Hats off to the five-member jury that awarded the Pulitzer
Prize in drama to Doug Wright’s “I Am My Own
Wife.” Smart choice. It doesn’t always happen. But easy choice,
too.
When “Wife” opened last December on Broadway, it bowled me over: “Once in a blue moon a play comes
along that restores my belief in the vitality of the theater,” I wrote. “Wife” bowled everyone
over. The raves were unanimous. For the actor, too. Jefferson Mays is, after all, the
sine qua non of this one-man piece. “Mays gives a virtuoso performance the likes of which comes
along once in many blue moons,” my review went on. “It is a spectacular
achievement, but to describe it that way is to give a misleading impression.
Playing “multiple roles, chief among them a singular Berliner whose transvestitism is only one
aspect of her unique identity … Mays illuminates his impersonations with subtlety, not fireworks.

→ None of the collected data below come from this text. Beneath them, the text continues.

Calculations on K₂AgTaS₄ (Fddd, no. 70) with DFT-PBE yield a hole mass (harmonic mean over directions) of 1.476 m_e.
Calculations on IrAg2NiAl4 (Pmm2) with SevenNet-l3i5 (machine-learned potential) (remark: without LO-TO splitting) yield a highest zone-center phonon of 339 cm⁻¹.
Calculations on Pr2ZnO4 (I4/mmm) with DFT-PBEsol yield a density of 7.353 g/cm³, a mean distance to the nearest neighbour of 2.175 Å, a lattice constant a of 3.963 Å, a lattice constant c of 11.82 Å and a mean distance from the Zn site to its 4 nearest neighbours of 1.982 Å.
With DFT-PBE, we obtain for Lu2NiSn3 (P63/mmc) a largest spin moment on one atom of 0.000 μB.
With DFT-PBE, we obtain for NbTaSi₂ (Pmm2, no. 25) (at 2.5 gigapascals) a density of states within about 0.4 eV of the Fermi level of 0.479 states/eV per atom.
Calculations on TaSbO₅ (Cmmm, no. 65) (at 10 gigapascals) with DFT-PBE yield a lattice constant a of 7.481 Å, a lattice constant b of 8.802 Å, a lattice constant c of 7.466 Å, a density of 5.170 g/cm³, a mean distance to the nearest neighbour of 1.879 Å and a shortest distance from Ta to its first shell of neighbours of 1.837 Å.
With DFT-PBEsol, we obtain for CdFeO₂ (P4/mmm, no. 123) (same cell size and shape as CaFeO₂) a theoretical band gap of 0.00 eV.
With DFT-PBE, we obtain for WMoTe4 (P21/m) (+4.5% shear strain between [010] and [001]) a density of states within about 0.4 eV of the Fermi level of 0.332 states/eV per atom.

He re-creates Charlotte von Mahlsdorf, who was a real-life figure, with a controlled,
riveting intensity. His fusion of intelligence, feelings, irony and humor radiates heat and light, but
purposely kept at room temperature. This allows Charlotte’s bizarre survival story from the
Nazi and Communist eras to unfold as part of daily experience rather than as blinding
revelation.”
The Pulitzer jurors were Ben Brantley, chief drama critic of The New York Times, who
chaired the panel; Robert Brustein, theater critic of The New Republic and former artistic director
of American Repertory Theater in Boston; Karen D’Sousa, drama critic of the San Jose Mercury
News; Michael Phillips, drama critic of the Chicago Tribune; and Linda Winer, drama critic of
Newsday.
In June we’ll find out how smart the Tony
Awards committee is. You’d think that “Wife” is a shoe-in for
best play and Mays would win, hands down, for best actor. With the Tonys, however, even
when the smart choice is the easy choice, you never know.